Our last question for CD Projekt was naturally regarding Cyberpunk 2077's gameplay - what game interview would be complete without actually talking about how it works, right? More specifically, we asked them about the process of designing objectives in the game, as well as the ways players could use to approach and complete said objectives.
To that end, Blacha first talks about how the team wanted the game to feel for each individual. Basically, CD Projekt were aiming for an experience that made the player feel like the character they created felt authentic and uniquely theirs. With that nailed down, the devs then went to work crafting methods and objectives that helped to further that perspective, ensuring that there were a multitude of different ways players could approach each mission and complete them.

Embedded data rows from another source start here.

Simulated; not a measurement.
{"formula": "VSi2", "space_group": "P6_422", "property": "sound speeds, the Debye temperature, and rough estimates of the thermal conductivity", "method": {"name": "Christoffel's equation for sound, starting from the crystal as relaxed in rVV10", "program": "VASP 6.6.1", "run_in": "rVV10", "by_quantity": ["Debye temperature, longitudinal speed of sound, transverse speed of sound: rVV10, from the elastic constants"], "in_general": "The elastic constants, from strained cells in the ground state's own method, give the speeds and the Debye temperature. Cahill's model gives the conductivity of a glass, and Slack's formula a rough one for the crystal, with no scattering calculated and the anharmonicity guessed from Poisson's ratio. In our test on 51 measured crystals, with r²SCAN's elastic constants, Slack's was typically off by a factor of 2.6, either way. The ground state's own program gives the stresses. Our own scripts fit the elastic constants to them, and apply the published formulas."}, "values": {"longitudinal_sound_speed_of_a_polycrystal_in_km/s": 8.92, "shear_sound_speed_of_a_polycrystal_in_km/s": 5.65, "Debye_mean_of_the_sound_speeds_in_km/s": 6.21, "highest_sound_speed_in_any_direction_in_km/s": 9.68, "lowest_sound_speed_in_any_direction_in_km/s": 5.36, "acoustic_impedance_of_a_polycrystal_in_MRayl": 41.1, "Debye_temperature_from_the_elastic_constants_in_K": 789, "least_lattice_thermal_conductivity_at_300_K_by_Cahill's_model_in_W/(m_K)": 1.46, "lattice_thermal_conductivity_at_300_K_by_Slack's_formula_in_W/(m_K)": null}, "structure": {"cell": {"a": 4.576, "c": 6.382}, "sites": [["V", "3c", 0.5, 0, 0], ["Si", "6i", 0.1627, 0.3254, 0]], "relaxed_in": "rVV10", "starting_structure": "a measured one from the Crystallography Open Database"}, "notes_on_the_results": {"notes": ["Sound, from the elastic constants by VASP's rVV10: in a polycrystal 8.92 km/s lengthwise and 5.65 in shear, from a bulk modulus of 171 GPa, a shear modulus of 147 GPa and a density of 4.61 g/cm³. Its acoustic impedance is 41.1 MRayl.", "The three waves' speeds in km/s are 8.85, 5.79 and 5.36 along a; 9.68, 5.36 and 5.36 along c. Over all directions they range from 5.36 to 9.68.", "Debye temperature: 789 K, from a mean speed of 6.21 km/s, which is over the single crystal's directions and weights the slowest waves most.", "Cahill's model gives 1.46 W/(m K) at 300 K for the conductivity that its lattice would have as a glass, which is roughly the least that it could have.", "In rVV10 it is a metal, whose electrons carry and scatter heat, so Slack's estimate is left out."]}, "run_times": {"this_calculation": ["The learned potential PET-OMat, finite-difference Hessian to precondition DFT's relaxation, 4 runs (9 atoms): 10 to 12 s each on 4 vCPUs (AMD EPYC), summing to 45 s.", "VASP, rVV10 relaxation in a fixed cell for the elastic constants, 4 runs (9 atoms, 1,521 k-points): from 89 s (2 steps) to 11 min (3 steps) on 16 vCPUs, summing to 24 min.", "Together these used 6.4 vCPU-hours."]}}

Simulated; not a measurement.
{"formula": "CaZn3Ga2", "space_group": "Immm", "property": "orbital make-up of the electronic states", "method": {"name": "r²SCAN, with Löwdin's projections of the states", "program": "our DFT code", "known_error": "In our tests on 61 crystals, our DFT code and VASP agreed within 0.05 eV on a centre and 1 point on a share nine times in ten, but another choice of orbitals often changes a share by 10 to 60% of itself, and typically moves a centre by 0.1 eV, or by 0.3 for an early metal's d and 0.7 for a metal's p."}, "notes": ["Our DFT code projects the states on free atoms' orbitals, made orthogonal by Löwdin's method, and our own script averages over energy, so counts and shares are approximate.", "A shell's centre is the mean energy of the middle 80% of its filled states, over all its element's atoms, and its marks are the means around their 10% and 90% points. Its count includes its share of the bonds, so a formally empty shell has one too.", "In our tests against measurement (in arXiv:1505.05245 and arXiv:2007.11150), r²SCAN put the d states of Zn and Cd 1.6 to 3.2 eV too high.", "Energies are from the Fermi level, and states are counted down to −17 eV. A shell may have gaps between its marks, so its centre is a mean and needn't be a level. Weight in a distant band can pull a mark far out, and the centre too.", "Densities of states are of both spins, and are converged to about 5%, except beside narrow peaks and in dips. Those at the Fermi level are averaged over about 0.1 eV, so beside a steep edge they take in its tail.", "The rest of the states lies in shells that aren't named, such as most elements' outer s, or in no orbital, as between the atoms. Most metals' empty p shells aren't projected on, so their neighbours' counts and shares take in part of that weight.", "The empty d shell of Ca is projected on for the shares, and not for the counts.", "The d shell of Ca is wide enough to take in part of the neighbours' states, so its weight at the Fermi level can be too high."], "values": {"filled_shells": {"Zn 3d": {"electrons_per_atom": 10.0, "centre_eV": -7.49, "lower_mark_eV": -7.8, "upper_mark_eV": -7.1}, "Ga 4s": {"electrons_per_atom": 1.5, "centre_eV": -6.53, "lower_mark_eV": -9.0, "upper_mark_eV": -2.3}, "Ga 4p": {"electrons_per_atom": 3.4, "centre_eV": -2.63, "lower_mark_eV": -6.6, "upper_mark_eV": -0.5}}, "states_at_the_fermi_level_per_eV_per_atom": 0.24, "mean_states_per_eV_per_atom_in_ranges_from_the_fermi_level": {"−1.5 to 0 eV": 0.38, "−0.3 to 0 eV": 0.29, "0 to 0.3 eV": 0.2, "0 to 1.5 eV": 0.26}, "shares_at_the_fermi_level_percent": {"Ga 4p": 52, "Ca 3d": 22, "Ga 4s": 3, "Zn 3d": 2, "the rest": 21}, "states_at_the_fermi_level_per_eV_per_atom_of_its_element": {"Ca 3d": 0.32, "Zn 3d": 0.009, "Ga 4s": 0.025, "Ga 4p": 0.38}}, "structure": {"cell": {"a": 4.318, "b": 7.569, "c": 13.423}, "sites": [["Ca", "4i", 0, 0, 0.1362], ["Zn", "4g", 0, 0.338, 0], ["Zn", "8l", 0, 0.1943, 0.331], ["Ga", "4h", 0, 0.3353, 0.5], ["Ga", "4j", 0.5, 0, 0.3146]], "relaxed_in": "r²SCAN", "starting_structure": "a calculated one from the Alexandria database"}, "ground_state": {"method": "r²SCAN", "program": "our DFT code", "energy_above_hull_meV_per_atom": 101, "magnetic_order": "none"}, "notes_on_the_results": {"notes": ["Within 1.5 eV of the Fermi level the density of states, per eV and atom and averaged over about 0.1 eV, is highest (0.43) at −0.75 eV. Within 1.5 eV of the Fermi level it is lowest (0.17) at +0.60 eV."]}, "run_times": {"this_property": ["Our DFT code, r²SCAN single point with density of states, 2 runs (12 atoms, 9×9×9 k-mesh, 16×16×16 k-mesh for the density of states): 74 s to 1.9 min each on 16 vCPUs (Intel Xeon).", "Of these, the runs added for the analysis of the shells (methods run: r²SCAN) used 20 vCPU-minutes.", "Of these, the runs added for the analysis of the Fermi level (methods run: r²SCAN) used 30 vCPU-minutes.", "A calculation may also rest on runs that weren't added for it."]}}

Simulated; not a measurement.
{"formula": "Ti6Pd5Cu", "space_group": "Immm", "property": "Bader charges", "method": {"name": "r²SCAN, with Bader's analysis of the density", "program": "our DFT code", "known_error": "In our tests on over 100 crystals, our DFT code's and VASP's mean charges of an element differed by 0.01 e in the median, and by about 0.3 e at most, in perchlorates, where our DFT code's match a calculation with all the electrons."}, "notes": ["Sites are numbered by element in the order of the structure's list, and are given only where an element's atoms differ by 0.05 e or more.", "A Bader charge is not an oxidation state: in a salt it's usually smaller, and in an alloy it also counts how the atoms share the space.", "Our own script averages the atoms' charges, and gives any maximum of the density on a bond between two like atoms of a non-metal or metalloid to those atoms.", "Electrons between the atoms, as in an electride, count as an atom's unless the density has a maximum there.", "The remaining notes are on the crystal's structure and ground state.", "r²SCAN can give a metal moments that are too large, or that the real one lacks, and can choose the wrong order."], "values": {"mean_charges_e": {"Ti": 1.22, "Pd": -1.3, "Cu": -0.84}, "charges_of_unlike_sites_e": {"Pd1": -1.27, "Pd2": -1.24, "Pd3": -1.36}, "mean_basin_volumes_Å3": {"Ti": 10.9, "Pd": 20.2, "Cu": 16.1}}, "structure": {"cell": {"a": 3.965, "b": 7.731, "c": 11.926}, "sites": [["Ti", "4g", 0, 0.2529, 0], ["Ti", "8l", 0, 0.2487, 0.3346], ["Pd", "2b", 0, 0.5, 0.5], ["Pd", "4i", 0, 0, 0.1677], ["Pd", "4j", 0.5, 0, 0.3372], ["Cu", "2c", 0.5, 0.5, 0]], "relaxed_in": "r²SCAN", "starting_structure": "a calculated one from the Alexandria database"}, "ground_state": {"method": "r²SCAN", "program": "our DFT code", "energy_above_hull_meV_per_atom": 47, "magnetic_order": "antiferromagnetic"}, "run_times": {"this_property": ["Our DFT code, r²SCAN single point with Bader charges (24 atoms, 320 k-points, spin-polarised): 94 s on 16 vCPUs (AMD EPYC)."]}}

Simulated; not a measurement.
{"formula": "BiFeO3", "space_group": "R-3", "property": "altermagnetism and spin splitting", "method": {"name": "r²SCAN+U (U = 2.5 eV on Fe)", "program": "dft", "known_error": "Its classing of a given order agreed with a second analysis for all 137 antiferromagnets in our tests, so it is as sure as the calculated order and structure."}, "notes": ["The values leave out spin–orbit coupling.", "The remaining notes are on the crystal's structure and ground state.", "In our tests on oxides, the gap in r²SCAN with a U missed measured ones by 0.5 eV on average, and was about as often too wide as too narrow.", "r²SCAN+U can choose the wrong magnetic order, or give one to a crystal that really has none."], "caution": "The crystal's structure or ground state is in some doubt; see the notes after the results.", "structure": {"cell": {"a": 5.206, "c": 19.946}, "sites": [["Bi", "6c", 0, 0, 0.1047], ["Fe", "6c", 0, 0, 0.3337], ["O", "18f", 0.0007, 0.3541, 0.9444]], "relaxed_in": "r²SCAN+U (U = 2.5 eV on Fe)", "starting_structure": "a calculated one from the Open Quantum Materials Database"}, "values": {"is_altermagnet": false, "largest_spin_moment_within_a_sphere_μB": 4.01}, "measured": ["Measured on BiFeO3 (R3c): ordered moment 3.75 μB (for Fe).", "Measured on FeBiO3 (R3c): ordered moment 3.9 μB (for Fe, give or take 0.2, including the spin that spreads onto neighbouring oxygen, at 5 K, by inelastic neutron scattering, on a single crystal).", "Measured on BiFeO3 (rhombohedrally distorted perovskite, R3c): ordered moment 4.11 μB (single crystal, for Fe)."], "ground_state": {"method": "r²SCAN+U", "program": "dft", "energy_above_hull_meV_per_atom": 72, "magnetic_order": "antiferromagnetic"}, "notes_on_the_results": {"notes": ["In the calculated order, spins are opposed in 1/3 of the Fe–Fe pairs at 3.01 Å. The real crystal's pattern can be another.", "It isn't an altermagnet, since a translation takes one spin's atoms to the other's, which makes the two spins' bands the same at every k-point. None of the orders that were searched is one.", "The remaining notes are on the crystal's structure and ground state.", "The crystal's relaxation moved far from the starting structure.", "Another structure of this formula, a measured one (COD 2102909) in space group R3c, lies 69 meV per atom below the crystal."]}}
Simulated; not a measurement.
{"formula": "K2PbSnTe4", "space_group": "I-42m", "property": "Mössbauer parameters", "of": {"nucleus": "119Sn"}, "method": {"name": "r²SCAN+rVV10", "program": "dft", "known_error": "In our tests its isomer shifts missed 27 measured ones by 0.12 mm/s on average, and its splittings were typically a quarter off, and too large for tin(II)."}, "notes": ["The parameters are for atoms at rest. Velocities are for the γ ray of 23.87 keV. The splitting has the sign of eQVzz, for the excited level's tabulated quadrupole moment Q of −132 mb (Stone, IAEA, INDC(NDS)-0833, 2021).", "The isomer shift is against CaSnO₃ or SnO₂, from the density at the nucleus by a straight line that is fitted to the measured shifts of 27 sites. How well it ranks similar crystals hasn't been tested.", "Spin–orbit coupling is left out, which can move the gradients at and beside Pb, Sn and Te. In our tests it moved some heavy elements' by next to nothing, and Bi's in Bi₂Se₃ by over half.", "The remaining notes are on the crystal's structure and ground state.", "Without spin–orbit coupling, the gap in r²SCAN+rVV10 of a compound of Pb, Bi or Po can be far wider than the real one, as it is in PbTe and Bi₂Te₃.", "With spin–orbit coupling a gap in r²SCAN+rVV10 is usually too narrow, so it needn't be nearer the real one than the gap without."], "structure": {"cell": {"a": 8.52, "c": 7.802}, "sites": [["K", "4c", 0, 0.5, 0], ["Pb", "2a", 0, 0, 0], ["Sn", "2b", 0, 0, 0.5], ["Te", "8i", 0.1859, 0.1859, 0.2873]], "relaxed_in": "r²SCAN+rVV10", "starting_structure": "a calculated one from the Alexandria database"}, "values": {"sites": {"Sn": {"isomer_shift_mm_per_s": 1.84, "quadrupole_splitting_mm_per_s": 0.11, "Vzz_1e21_V_per_m2": -1.38, "asymmetry": 0, "Vzz_axis": "along c"}}}, "ground_state": {"method": "r²SCAN+rVV10", "program": "dft", "energy_above_hull_meV_per_atom": 12, "magnetic_order": "none"}, "notes_on_the_results": {"notes": ["By Löwdin's projections, Sn's valence shell holds 1.38 s and 2.28 p electrons, of which the p orbital along the axis of Vzz holds 0.75 electrons, and the two across it 0.76 each on average. These counts move charge from anions to cations, so they compare only between sites with like neighbours, and to about 0.03 electron. In our tests an imbalance of under 0.2 electron followed the gradient poorly. In a few test crystals an s electron was worth about +3.6 mm/s of shift, and a p electron −0.4."]}, "run_times": {"this_property": ["r²SCAN+rVV10 single point with electric field gradients (8 atoms, 144 k-points): 23 s on 4 vCPUs (Intel Xeon).", "r²SCAN+rVV10 single point (8 atoms, 144 k-points): 23 s on 4 vCPUs (Intel Xeon).", "Together these used 3.1 vCPU-minutes."]}}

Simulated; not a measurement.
{"formula": "SrS", "space_group": "Fm-3m", "property": "orbital make-up of the electronic states", "method": {"name": "r²SCAN+rVV10, with Löwdin's projections of the states", "program": "our DFT code", "known_error": "In our tests on 61 crystals, our DFT code and VASP agreed within 0.05 eV on a centre and 1 point on a share nine times in ten, but another choice of orbitals often changes a share by 10 to 60% of itself, and typically moves a centre by 0.1 eV, or by 0.3 for an early metal's d and 0.7 for a metal's p."}, "notes": ["Our DFT code projects the states on free atoms' orbitals, made orthogonal by Löwdin's method, and our own script averages over energy, so counts and shares are approximate.", "A shell's centre is the mean energy of the middle 80% of its filled states, over all its element's atoms, and its marks are the means around their 10% and 90% points. Its count includes its share of the bonds, so a formally empty shell has one too.", "Energies are from the valence-band top, and states are counted down to −17 eV. A shell may have gaps between its marks, so its centre is a mean and needn't be a level. Weight in a distant band can pull a mark far out, and the centre too.", "The shares of the highest filled and the lowest empty state are means over any states that are degenerate with them. Those within 0.3 eV can differ, since a flatter band nearby can outweigh that state.", "The rest of the states lies in shells that aren't named, such as most elements' outer s, or in no orbital, as between the atoms. Most metals' empty p shells aren't projected on, so their neighbours' counts and shares take in part of that weight.", "The empty d shell of Sr is projected on for the shares, and not for the counts.", "The d shell of Sr is wide enough to take in part of the neighbours' states, so its weight in the filled states can be too high.", "The remaining notes are on the crystal's structure and ground state.", "The gap in r²SCAN+rVV10 is typically 20 to 30% too narrow, by our tests."], "values": {"filled_shells": {"S 3p": {"electrons_per_atom": 5.5, "centre_eV": -1.09, "lower_mark_eV": -1.9, "upper_mark_eV": -0.5}}, "shares_within_0.3_eV_of_the_valence_band_top_percent": {"S 3p": 93, "Sr 4d": 5, "the rest": 2}, "shares_within_0.3_eV_of_the_conduction_band_bottom_percent": {"Sr 4d": 95, "S 3p": 2, "the rest": 3}, "shares_of_the_highest_filled_state_percent": {"S 3p": 98, "the rest": 2}, "shares_of_the_lowest_empty_state_percent": {"Sr 4d": 97, "the rest": 3}}, "structure": {"cell": {"a": 6.017}, "sites": [["Sr", "4a", 0, 0, 0], ["S", "4b", 0.5, 0.5, 0.5]], "relaxed_in": "r²SCAN+rVV10", "starting_structure": "a measured one from the Crystallography Open Database"}, "ground_state": {"method": "r²SCAN+rVV10", "program": "our DFT code", "energy_above_hull_meV_per_atom": 0, "magnetic_order": "none"}, "run_times": {"this_property": ["Our DFT code, r²SCAN+rVV10 single point with density of states, 2 runs (2 atoms, 7×7×7 k-mesh, 16×16×16 k-mesh for the density of states): 3 to 6 s each on 4 vCPUs.", "Of these, the runs added for the analysis of the shells used 24 vCPU-seconds.", "Of these, the runs added for the analysis of the band edges used 12 vCPU-seconds."]}}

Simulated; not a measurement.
{"formula": "Ag6SeS2", "space_group": "C2/m", "property": "electric field gradients and quadrupole couplings", "method": {"name": "r²SCAN", "program": "dft", "known_error": "In our tests on 74 crystals, 83 quadrupole couplings of various elements lay typically 10% from the measured ones, and within 25% four times in five, though small ones can be far off."}, "notes": ["The gradients are for atoms at rest. Vzz is the tensor's principal value of largest size. A coupling is the size of eQVzz/h, for the isotope's tabulated quadrupole moment Q (Stone, IAEA, INDC(NDS)-0833, 2021). A site's number counts its element's sites in the structure's order.", "The remaining notes are on the crystal's structure and ground state.", "r²SCAN puts Cu's and Ag's filled d levels too high, so such a compound's gap is typically 0.6 to 1.1 eV too narrow, and can close."], "caution": "Some of these results are doubtful; see the notes after them.", "values": {"sites": {"Ag1": {"Vzz_1e21_V_per_m2": 10.8, "asymmetry": 0.86}, "Ag2": {"Vzz_1e21_V_per_m2": -12.0, "asymmetry": 0.75}, "Ag3": {"Vzz_1e21_V_per_m2": 12.8, "asymmetry": 0.39}, "Se": {"Vzz_1e21_V_per_m2": -22.2, "asymmetry": 0.51}, "S": {"Vzz_1e21_V_per_m2": 4.98, "asymmetry": 0.91, "Vzz_axis": "at 52° to its shortest bond (to Ag)", "isotope": "33S", "quadrupole_coupling_size_MHz": 8.35, "highest_NQR_line_MHz": 4.71}}}, "structure": {"cell": {"a": 13.289, "b": 4.308, "c": 8.274, "beta": 116.99}, "sites": [["Ag", "4i", 0.0519, 0, 0.3371], ["Ag", "4i", 0.2924, 0, 0.4231], ["Ag", "4i", 0.3646, 0, 0.8428], ["Se", "2a", 0, 0, 0], ["S", "4i", 0.1536, 0, 0.6705]], "relaxed_in": "r²SCAN", "starting_structure": "a calculated one from the Alexandria database"}, "ground_state": {"method": "r²SCAN", "program": "dft", "energy_above_hull_meV_per_atom": 82, "magnetic_order": "none"}, "notes_on_the_results": {"notes": ["By Löwdin's projections, S's p orbital along the axis of Vzz holds 1.57 electrons, and the two across it 1.67 each on average. These counts move charge from anions to cations, so they compare only between sites with like neighbours, and to about 0.03 electron. In our tests an imbalance of under 0.2 electron followed the gradient poorly.", "Where the asymmetry is near 1, Vzz's sign and axis say little."]}, "run_times": {"this_property": ["r²SCAN single point with electric field gradients (9 atoms, 189 k-points): 19 s on 4 vCPUs (AMD EPYC).", "r²SCAN single point (9 atoms, 189 k-points): 27 s on 4 vCPUs (AMD EPYC).", "Together these used 3.1 vCPU-minutes."]}}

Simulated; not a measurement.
{"formula": "NpAs2", "space_group": "P4/nmm", "property": "Bader charges", "method": {"name": "r²SCAN, with Bader's analysis of the density", "program": "our DFT code", "known_error": "In our tests on over 100 crystals, our DFT code's and VASP's mean charges of an element differed by 0.01 e in the median, and by about 0.3 e at most, in perchlorates, where our DFT code's match a calculation with all the electrons."}, "notes": ["Sites are numbered by element in the order of the structure's list, and are given only where an element's atoms differ by 0.05 e or more.", "A Bader charge is not an oxidation state: in a salt it's usually smaller, and in an alloy it also counts how the atoms share the space.", "Our own script averages the atoms' charges, and gives any maximum of the density on a bond between two like atoms of a non-metal or metalloid to those atoms.", "Electrons between the atoms, as in an electride, count as an atom's unless the density has a maximum there.", "The values leave out spin–orbit coupling.", "The remaining notes are on the crystal's structure and ground state.", "A real form can lie above another if it is made at high pressure or temperature. DFT can also misrank two forms, as r²SCAN puts rutile above anatase, and hcp Co above bcc.", "A partly filled 5f shell has several states in r²SCAN, and a calculation can end in one that is up to 0.1 eV per atom above the lowest, with another gap and another ranking of the magnetic orders. In our tests, r²SCAN's volumes for metals with moments on uranium, plutonium or americium ran from 6% too small to 15% too large.", "The ground state's moments on neptunium are the spins alone, without the orbital moments that spin–orbit coupling brings. The real moments on neptunium, and their order, may be quite different, and in many such metals they vanish.", "DFT can miss strong correlation in the 5f bands of neptunium, so the real states at the Fermi level may be quite different.", "r²SCAN can give a metal moments that are too large, or that the real one lacks, and can choose the wrong order."], "values": {"mean_charges_e": {"Np": 1.61, "As": -0.8}, "charges_of_unlike_sites_e": {"As1": -0.5, "As2": -1.11}, "mean_basin_volumes_Å3": {"Np": 19.6, "As": 23.1}}, "structure": {"origin_choice": 2, "cell": {"a": 3.997, "c": 8.256}, "sites": [["Np", "2c", 0.25, 0.25, 0.2848], ["As", "2a", 0.75, 0.25, 0], ["As", "2c", 0.25, 0.25, 0.64]], "relaxed_in": "r²SCAN", "starting_structure": "a measured one from the Crystallography Open Database"}, "ground_state": {"method": "r²SCAN", "program": "our DFT code", "energy_above_hull_meV_per_atom": 41, "magnetic_order": "antiferromagnetic"}, "notes_on_the_results": {"notes": ["The remaining notes are on the crystal's structure and ground state.", "The crystal lies 41 meV per atom above another structure of this formula, one built by analogy with a form of NpSb₂, in space group P2_1.", "Spin–orbit coupling takes the ground state's density of states at the Fermi level from 0.39 to 0.54 per eV per atom."]}, "run_times": {"this_property": ["Our DFT code, r²SCAN single point with Bader charges (12 atoms, 324 k-points, spin-polarised): 45 s on 16 vCPUs (AMD EPYC)."]}}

Of course, he brings up the fact that such a process is very hard work, and even a single mission involves various design teams and even writers, since the game also features missions and interactions that you can only complete by skillfully navigating the conversation. He refers to each mission having its own "strike team", who share ideas and input daily to make the experience a more immersive and fulfilling one, so fans like us can rest easy knowing that even the simplest of jobs in Cyberpunk 2077 have had a lot of thought put into them.
Lastly, with regard to the somewhat absurd degree of freedom that the game supposedly gives to players to explore Night City, Blacha admits that even the team wasn't sure where exactly to draw the lines. "The freedom we're offering the player also requires a lot of testing," he said, "and sometimes results in ways of finishing a mission we haven't thought of before.". However, he did assure us that these "new" methods are definitely worth looking into and that they might actually make their way into the game when the dust settles.
Cyberpunk 2077 certainly has a lot going for it when it does release later this year on 19 November, and with next-gen consoles like the Xbox Series X and PlayStation 5 set to drop around the holiday season as well, we're really hoping that the CD Projekt RED will be able to knock us out cold with the final product.
Well, not literally, of course - we can't play the game if that happens.